TASK REQUIREMENTS » Look below for the line that contains "Se -1.117 3.155 12.345", then copy it and each following line exactly, through and including the line that contains "Se 2.234 3.156 22.114".

*** EXERCISE INPUT ***

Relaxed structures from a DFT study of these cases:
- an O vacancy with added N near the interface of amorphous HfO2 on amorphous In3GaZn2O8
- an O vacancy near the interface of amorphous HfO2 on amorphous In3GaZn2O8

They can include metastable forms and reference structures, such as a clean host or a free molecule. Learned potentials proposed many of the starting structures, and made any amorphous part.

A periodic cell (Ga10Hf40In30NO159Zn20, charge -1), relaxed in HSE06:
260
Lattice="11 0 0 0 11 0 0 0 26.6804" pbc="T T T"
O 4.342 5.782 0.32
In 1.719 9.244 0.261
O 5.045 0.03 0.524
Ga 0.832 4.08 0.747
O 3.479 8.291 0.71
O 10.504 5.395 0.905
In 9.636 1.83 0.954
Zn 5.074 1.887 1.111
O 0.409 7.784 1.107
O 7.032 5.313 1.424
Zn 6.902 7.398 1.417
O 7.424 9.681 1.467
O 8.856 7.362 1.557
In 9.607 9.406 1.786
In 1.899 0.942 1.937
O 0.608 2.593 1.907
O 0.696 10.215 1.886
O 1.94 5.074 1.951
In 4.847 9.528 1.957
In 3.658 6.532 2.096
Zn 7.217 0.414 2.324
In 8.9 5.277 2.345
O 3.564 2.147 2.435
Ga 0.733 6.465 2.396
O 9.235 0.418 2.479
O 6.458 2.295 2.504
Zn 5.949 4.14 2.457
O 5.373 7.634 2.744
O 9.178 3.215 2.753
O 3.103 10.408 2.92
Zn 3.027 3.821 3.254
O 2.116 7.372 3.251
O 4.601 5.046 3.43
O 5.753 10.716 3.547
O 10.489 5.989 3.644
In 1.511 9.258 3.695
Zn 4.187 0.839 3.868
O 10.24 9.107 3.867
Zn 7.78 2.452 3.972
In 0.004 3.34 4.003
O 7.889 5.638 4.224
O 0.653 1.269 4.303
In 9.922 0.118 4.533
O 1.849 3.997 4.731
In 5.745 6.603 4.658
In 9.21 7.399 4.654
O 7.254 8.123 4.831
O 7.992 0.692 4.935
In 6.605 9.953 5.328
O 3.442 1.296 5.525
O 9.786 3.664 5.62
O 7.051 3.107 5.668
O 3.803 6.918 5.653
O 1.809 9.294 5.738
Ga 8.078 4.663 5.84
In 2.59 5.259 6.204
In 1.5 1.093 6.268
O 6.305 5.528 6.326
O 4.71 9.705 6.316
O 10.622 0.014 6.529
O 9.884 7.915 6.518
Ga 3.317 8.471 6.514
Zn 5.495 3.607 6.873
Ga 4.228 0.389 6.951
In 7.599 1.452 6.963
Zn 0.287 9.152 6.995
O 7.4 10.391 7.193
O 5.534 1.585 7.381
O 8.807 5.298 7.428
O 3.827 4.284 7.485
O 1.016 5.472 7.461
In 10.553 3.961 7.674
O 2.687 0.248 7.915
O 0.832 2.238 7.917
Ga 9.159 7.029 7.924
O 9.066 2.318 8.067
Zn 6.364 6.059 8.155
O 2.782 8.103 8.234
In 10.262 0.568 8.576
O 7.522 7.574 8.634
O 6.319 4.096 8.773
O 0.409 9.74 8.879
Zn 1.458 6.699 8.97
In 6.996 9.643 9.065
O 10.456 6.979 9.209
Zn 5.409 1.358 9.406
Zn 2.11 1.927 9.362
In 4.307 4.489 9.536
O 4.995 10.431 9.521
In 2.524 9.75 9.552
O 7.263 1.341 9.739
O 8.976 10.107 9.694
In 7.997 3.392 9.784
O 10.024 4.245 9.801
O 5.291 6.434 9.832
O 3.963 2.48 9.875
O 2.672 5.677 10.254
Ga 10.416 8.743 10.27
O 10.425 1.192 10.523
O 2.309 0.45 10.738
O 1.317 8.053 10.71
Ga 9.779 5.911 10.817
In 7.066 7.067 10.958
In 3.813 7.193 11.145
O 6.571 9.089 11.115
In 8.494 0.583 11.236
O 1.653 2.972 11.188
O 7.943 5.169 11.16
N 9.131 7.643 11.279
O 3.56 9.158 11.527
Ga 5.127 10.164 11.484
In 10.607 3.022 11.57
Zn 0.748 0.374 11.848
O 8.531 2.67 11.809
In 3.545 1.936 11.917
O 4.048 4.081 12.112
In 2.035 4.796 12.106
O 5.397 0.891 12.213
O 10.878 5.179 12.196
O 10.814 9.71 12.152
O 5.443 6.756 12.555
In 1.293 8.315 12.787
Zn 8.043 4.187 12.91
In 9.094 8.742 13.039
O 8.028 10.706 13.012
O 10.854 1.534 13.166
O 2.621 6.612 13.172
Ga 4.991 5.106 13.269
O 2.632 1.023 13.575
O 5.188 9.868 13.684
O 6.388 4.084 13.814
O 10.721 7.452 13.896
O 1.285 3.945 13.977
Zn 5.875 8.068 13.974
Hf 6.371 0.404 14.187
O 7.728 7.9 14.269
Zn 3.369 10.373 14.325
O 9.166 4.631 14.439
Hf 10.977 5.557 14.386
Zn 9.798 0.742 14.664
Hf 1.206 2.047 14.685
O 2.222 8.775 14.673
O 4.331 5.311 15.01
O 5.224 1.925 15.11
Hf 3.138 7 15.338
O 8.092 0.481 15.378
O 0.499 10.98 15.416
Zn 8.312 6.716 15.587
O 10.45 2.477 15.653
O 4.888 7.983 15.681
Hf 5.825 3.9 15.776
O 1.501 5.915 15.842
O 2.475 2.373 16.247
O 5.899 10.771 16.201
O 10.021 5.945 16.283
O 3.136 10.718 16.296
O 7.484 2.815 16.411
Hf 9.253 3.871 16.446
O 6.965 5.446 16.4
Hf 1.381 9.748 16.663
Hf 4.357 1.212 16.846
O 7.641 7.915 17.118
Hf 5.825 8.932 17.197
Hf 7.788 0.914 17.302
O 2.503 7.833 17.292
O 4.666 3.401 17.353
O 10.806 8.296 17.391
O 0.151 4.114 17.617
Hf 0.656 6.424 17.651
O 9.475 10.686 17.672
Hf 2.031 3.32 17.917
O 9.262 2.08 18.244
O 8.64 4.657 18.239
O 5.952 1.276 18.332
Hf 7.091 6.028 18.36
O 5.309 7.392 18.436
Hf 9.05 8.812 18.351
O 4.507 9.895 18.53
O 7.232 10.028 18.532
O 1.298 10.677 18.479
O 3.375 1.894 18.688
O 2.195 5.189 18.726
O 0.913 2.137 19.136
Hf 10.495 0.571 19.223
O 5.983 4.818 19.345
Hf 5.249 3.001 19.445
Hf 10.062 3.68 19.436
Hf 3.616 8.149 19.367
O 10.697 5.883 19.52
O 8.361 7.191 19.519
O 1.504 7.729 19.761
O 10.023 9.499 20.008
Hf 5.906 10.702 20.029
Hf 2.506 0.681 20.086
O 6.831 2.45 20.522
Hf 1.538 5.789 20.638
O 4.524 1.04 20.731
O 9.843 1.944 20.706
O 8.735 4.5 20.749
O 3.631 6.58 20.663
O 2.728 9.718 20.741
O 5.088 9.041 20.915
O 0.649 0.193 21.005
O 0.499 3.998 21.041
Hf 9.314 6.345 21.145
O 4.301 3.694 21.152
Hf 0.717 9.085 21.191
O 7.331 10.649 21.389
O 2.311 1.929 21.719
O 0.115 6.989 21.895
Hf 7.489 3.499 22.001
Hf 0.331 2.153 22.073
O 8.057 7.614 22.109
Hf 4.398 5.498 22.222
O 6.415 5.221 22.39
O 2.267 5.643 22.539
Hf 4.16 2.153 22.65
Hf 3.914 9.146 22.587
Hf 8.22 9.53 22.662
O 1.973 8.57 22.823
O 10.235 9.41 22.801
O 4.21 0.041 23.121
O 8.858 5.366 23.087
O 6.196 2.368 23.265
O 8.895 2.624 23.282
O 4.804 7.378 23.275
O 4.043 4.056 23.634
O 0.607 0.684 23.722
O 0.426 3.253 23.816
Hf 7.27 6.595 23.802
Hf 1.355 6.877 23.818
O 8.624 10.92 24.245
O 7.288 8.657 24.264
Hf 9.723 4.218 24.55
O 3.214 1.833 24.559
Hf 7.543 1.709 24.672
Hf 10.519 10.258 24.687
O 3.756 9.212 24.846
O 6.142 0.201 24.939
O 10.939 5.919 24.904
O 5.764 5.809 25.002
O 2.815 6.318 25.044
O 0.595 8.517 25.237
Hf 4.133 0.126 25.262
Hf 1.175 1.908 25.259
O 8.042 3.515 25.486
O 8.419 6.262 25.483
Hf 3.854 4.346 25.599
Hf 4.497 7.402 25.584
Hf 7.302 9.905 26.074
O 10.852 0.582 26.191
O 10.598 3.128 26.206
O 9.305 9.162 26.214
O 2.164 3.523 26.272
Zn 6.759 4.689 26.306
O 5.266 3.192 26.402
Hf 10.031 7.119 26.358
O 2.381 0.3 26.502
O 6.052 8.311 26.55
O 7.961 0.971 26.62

*** End of EXERCISE INPUT ***
*** EXERCISE INPUT ***

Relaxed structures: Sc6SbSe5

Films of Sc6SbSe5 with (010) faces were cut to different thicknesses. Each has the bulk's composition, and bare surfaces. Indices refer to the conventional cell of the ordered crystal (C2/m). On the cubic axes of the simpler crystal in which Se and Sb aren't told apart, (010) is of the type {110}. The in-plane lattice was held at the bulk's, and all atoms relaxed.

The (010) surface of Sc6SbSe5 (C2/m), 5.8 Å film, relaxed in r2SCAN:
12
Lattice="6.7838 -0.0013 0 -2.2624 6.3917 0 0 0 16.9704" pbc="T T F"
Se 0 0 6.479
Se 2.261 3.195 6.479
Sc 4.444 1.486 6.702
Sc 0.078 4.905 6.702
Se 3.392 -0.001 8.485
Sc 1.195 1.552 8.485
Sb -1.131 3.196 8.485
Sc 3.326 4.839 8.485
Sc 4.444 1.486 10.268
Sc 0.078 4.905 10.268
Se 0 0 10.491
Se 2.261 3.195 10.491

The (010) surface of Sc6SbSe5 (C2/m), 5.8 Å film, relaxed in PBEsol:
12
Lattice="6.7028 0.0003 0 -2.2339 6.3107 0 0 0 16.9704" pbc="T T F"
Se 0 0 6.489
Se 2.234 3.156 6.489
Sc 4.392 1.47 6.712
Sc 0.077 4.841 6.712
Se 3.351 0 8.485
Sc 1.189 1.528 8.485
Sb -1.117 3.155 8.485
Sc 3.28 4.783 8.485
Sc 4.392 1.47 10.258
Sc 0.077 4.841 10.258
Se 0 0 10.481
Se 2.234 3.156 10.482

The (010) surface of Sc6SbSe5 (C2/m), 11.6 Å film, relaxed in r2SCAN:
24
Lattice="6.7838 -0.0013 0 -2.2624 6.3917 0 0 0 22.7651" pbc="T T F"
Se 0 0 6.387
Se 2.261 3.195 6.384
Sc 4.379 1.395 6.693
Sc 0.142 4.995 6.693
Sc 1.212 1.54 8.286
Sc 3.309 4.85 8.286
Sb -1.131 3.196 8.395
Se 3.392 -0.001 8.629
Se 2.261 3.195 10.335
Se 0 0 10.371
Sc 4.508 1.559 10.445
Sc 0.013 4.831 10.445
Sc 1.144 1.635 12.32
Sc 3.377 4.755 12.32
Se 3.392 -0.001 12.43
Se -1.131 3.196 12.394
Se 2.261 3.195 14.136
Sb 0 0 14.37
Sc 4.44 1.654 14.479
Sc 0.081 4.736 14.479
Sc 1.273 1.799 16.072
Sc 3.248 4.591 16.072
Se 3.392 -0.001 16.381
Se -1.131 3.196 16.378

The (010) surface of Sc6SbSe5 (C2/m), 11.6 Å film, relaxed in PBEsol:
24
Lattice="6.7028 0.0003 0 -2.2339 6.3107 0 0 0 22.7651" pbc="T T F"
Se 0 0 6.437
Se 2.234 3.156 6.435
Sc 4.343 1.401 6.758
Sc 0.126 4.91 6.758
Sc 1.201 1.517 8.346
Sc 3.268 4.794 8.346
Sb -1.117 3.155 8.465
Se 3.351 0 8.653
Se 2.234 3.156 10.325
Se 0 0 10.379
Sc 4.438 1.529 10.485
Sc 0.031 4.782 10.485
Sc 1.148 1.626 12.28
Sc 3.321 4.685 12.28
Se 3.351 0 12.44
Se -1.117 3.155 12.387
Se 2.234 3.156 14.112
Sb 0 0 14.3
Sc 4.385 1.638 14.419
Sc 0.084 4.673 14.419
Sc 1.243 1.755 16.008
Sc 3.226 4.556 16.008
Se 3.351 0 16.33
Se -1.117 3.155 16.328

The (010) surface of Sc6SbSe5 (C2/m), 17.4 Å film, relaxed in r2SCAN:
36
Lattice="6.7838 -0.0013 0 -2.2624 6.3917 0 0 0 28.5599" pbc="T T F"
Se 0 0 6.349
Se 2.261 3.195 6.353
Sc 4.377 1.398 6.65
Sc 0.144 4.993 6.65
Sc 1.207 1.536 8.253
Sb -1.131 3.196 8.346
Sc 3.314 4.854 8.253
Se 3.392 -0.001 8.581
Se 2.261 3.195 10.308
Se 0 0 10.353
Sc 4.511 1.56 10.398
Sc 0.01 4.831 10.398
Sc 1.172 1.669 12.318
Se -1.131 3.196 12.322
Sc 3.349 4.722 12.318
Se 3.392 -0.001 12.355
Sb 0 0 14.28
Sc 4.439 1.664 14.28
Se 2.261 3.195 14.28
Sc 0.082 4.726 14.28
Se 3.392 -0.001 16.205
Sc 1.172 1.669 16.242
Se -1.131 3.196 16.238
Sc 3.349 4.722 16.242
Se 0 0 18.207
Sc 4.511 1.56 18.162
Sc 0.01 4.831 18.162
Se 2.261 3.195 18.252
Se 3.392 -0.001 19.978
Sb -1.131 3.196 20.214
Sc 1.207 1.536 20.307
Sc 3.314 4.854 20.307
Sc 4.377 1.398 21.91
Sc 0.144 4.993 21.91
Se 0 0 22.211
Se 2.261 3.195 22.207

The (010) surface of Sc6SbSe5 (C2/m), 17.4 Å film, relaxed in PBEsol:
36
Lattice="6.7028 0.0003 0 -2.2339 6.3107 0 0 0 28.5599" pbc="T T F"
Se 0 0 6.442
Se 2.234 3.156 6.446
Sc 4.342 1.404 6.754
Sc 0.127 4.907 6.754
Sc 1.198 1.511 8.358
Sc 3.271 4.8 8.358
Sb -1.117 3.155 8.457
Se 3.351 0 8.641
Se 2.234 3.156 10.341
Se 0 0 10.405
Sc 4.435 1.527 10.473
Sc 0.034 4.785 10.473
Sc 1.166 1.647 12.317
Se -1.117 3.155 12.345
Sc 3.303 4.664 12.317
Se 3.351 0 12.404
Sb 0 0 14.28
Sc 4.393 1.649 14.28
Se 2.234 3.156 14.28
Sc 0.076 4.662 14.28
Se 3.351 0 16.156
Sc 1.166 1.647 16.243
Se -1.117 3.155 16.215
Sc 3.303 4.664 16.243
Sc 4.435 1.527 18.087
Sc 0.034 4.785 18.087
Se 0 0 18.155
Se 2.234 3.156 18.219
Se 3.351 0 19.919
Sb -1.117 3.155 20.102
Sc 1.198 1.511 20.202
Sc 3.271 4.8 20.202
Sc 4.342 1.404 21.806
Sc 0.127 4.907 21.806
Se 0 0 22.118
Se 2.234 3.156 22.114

*** End of EXERCISE INPUT ***

EXPECTED ANSWER »
Se -1.117 3.155 12.345
Sc 3.303 4.664 12.317
Se 3.351 0 12.404
Sb 0 0 14.28
Sc 4.393 1.649 14.28
Se 2.234 3.156 14.28
Sc 0.076 4.662 14.28
Se 3.351 0 16.156
Sc 1.166 1.647 16.243
Se -1.117 3.155 16.215
Sc 3.303 4.664 16.243
Sc 4.435 1.527 18.087
Sc 0.034 4.785 18.087
Se 0 0 18.155
Se 2.234 3.156 18.219
Se 3.351 0 19.919
Sb -1.117 3.155 20.102
Sc 1.198 1.511 20.202
Sc 3.271 4.8 20.202
Sc 4.342 1.404 21.806
Sc 0.127 4.907 21.806
Se 0 0 22.118
Se 2.234 3.156 22.114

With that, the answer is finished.